Look through the records below and copy each line that includes the word "atomic".

──────

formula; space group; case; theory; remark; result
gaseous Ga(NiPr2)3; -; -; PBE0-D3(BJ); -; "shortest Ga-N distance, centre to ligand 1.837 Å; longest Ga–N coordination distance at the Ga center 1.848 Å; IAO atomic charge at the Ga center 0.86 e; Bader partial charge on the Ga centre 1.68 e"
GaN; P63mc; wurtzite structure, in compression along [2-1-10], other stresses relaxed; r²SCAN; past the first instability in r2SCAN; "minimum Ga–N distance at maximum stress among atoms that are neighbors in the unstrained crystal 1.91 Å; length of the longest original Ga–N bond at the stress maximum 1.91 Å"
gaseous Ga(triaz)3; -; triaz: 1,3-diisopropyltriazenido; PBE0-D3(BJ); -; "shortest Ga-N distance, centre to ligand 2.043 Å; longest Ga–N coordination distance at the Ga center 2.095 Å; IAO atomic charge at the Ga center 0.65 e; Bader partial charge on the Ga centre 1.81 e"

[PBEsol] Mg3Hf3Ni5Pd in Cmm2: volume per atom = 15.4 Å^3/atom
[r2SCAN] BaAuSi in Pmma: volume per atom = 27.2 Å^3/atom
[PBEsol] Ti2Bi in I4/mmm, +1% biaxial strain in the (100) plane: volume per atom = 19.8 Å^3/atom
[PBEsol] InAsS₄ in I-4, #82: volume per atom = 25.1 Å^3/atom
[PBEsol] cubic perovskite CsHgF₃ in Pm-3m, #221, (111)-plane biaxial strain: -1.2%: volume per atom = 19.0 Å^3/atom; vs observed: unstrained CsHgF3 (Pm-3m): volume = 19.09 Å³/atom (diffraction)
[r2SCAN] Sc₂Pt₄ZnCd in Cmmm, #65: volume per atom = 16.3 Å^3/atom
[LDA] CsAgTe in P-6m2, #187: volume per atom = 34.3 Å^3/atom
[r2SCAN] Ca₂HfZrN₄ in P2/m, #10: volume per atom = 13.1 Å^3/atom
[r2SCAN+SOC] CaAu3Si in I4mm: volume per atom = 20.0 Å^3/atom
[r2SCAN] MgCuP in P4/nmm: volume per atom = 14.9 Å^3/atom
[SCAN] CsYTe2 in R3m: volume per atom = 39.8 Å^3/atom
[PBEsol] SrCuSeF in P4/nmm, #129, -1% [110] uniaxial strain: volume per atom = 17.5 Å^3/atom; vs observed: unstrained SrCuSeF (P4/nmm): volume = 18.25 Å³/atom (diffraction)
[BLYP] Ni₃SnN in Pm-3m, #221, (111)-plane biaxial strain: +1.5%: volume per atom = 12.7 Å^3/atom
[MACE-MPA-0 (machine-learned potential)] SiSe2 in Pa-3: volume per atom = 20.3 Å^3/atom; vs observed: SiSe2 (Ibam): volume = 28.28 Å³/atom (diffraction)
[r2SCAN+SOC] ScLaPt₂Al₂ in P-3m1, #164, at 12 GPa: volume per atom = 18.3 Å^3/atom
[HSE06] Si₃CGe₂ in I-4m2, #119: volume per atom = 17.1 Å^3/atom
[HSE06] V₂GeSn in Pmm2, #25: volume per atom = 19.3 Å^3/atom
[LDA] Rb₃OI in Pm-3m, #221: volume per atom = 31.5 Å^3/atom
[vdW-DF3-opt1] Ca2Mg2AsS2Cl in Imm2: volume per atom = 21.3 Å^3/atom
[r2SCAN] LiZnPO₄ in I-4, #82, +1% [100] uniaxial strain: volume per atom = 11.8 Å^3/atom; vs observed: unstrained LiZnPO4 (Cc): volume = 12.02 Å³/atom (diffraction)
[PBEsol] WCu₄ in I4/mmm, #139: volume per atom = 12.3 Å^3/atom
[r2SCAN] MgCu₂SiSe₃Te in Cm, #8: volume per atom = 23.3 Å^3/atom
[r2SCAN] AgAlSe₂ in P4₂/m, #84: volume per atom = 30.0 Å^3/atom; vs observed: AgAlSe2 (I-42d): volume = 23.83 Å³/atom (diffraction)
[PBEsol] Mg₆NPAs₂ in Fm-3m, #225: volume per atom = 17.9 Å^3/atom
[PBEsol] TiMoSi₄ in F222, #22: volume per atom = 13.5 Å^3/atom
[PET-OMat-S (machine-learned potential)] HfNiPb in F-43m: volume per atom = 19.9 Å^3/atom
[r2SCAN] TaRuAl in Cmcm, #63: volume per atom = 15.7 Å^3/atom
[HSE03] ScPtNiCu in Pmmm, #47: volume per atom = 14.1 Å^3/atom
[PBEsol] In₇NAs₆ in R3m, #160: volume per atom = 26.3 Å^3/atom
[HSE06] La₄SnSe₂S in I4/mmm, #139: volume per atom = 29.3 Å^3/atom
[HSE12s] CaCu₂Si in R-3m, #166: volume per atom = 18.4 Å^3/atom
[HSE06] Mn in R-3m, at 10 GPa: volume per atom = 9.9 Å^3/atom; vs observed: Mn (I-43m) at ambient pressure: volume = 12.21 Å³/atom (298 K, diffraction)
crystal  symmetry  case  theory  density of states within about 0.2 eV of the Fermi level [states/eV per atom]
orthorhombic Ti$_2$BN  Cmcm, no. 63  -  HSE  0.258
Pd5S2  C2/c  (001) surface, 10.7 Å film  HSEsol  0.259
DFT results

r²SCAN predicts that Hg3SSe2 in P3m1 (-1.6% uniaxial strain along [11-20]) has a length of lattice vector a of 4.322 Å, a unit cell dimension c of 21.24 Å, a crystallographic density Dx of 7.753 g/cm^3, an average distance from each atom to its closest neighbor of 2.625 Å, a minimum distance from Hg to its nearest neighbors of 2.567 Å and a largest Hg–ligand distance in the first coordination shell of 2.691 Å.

──────

Reply to the exercise -
gaseous Ga(NiPr2)3; -; -; PBE0-D3(BJ); -; "shortest Ga-N distance, centre to ligand 1.837 Å; longest Ga–N coordination distance at the Ga center 1.848 Å; IAO atomic charge at the Ga center 0.86 e; Bader partial charge on the Ga centre 1.68 e"
gaseous Ga(triaz)3; -; triaz: 1,3-diisopropyltriazenido; PBE0-D3(BJ); -; "shortest Ga-N distance, centre to ligand 2.043 Å; longest Ga–N coordination distance at the Ga center 2.095 Å; IAO atomic charge at the Ga center 0.65 e; Bader partial charge on the Ga centre 1.81 e"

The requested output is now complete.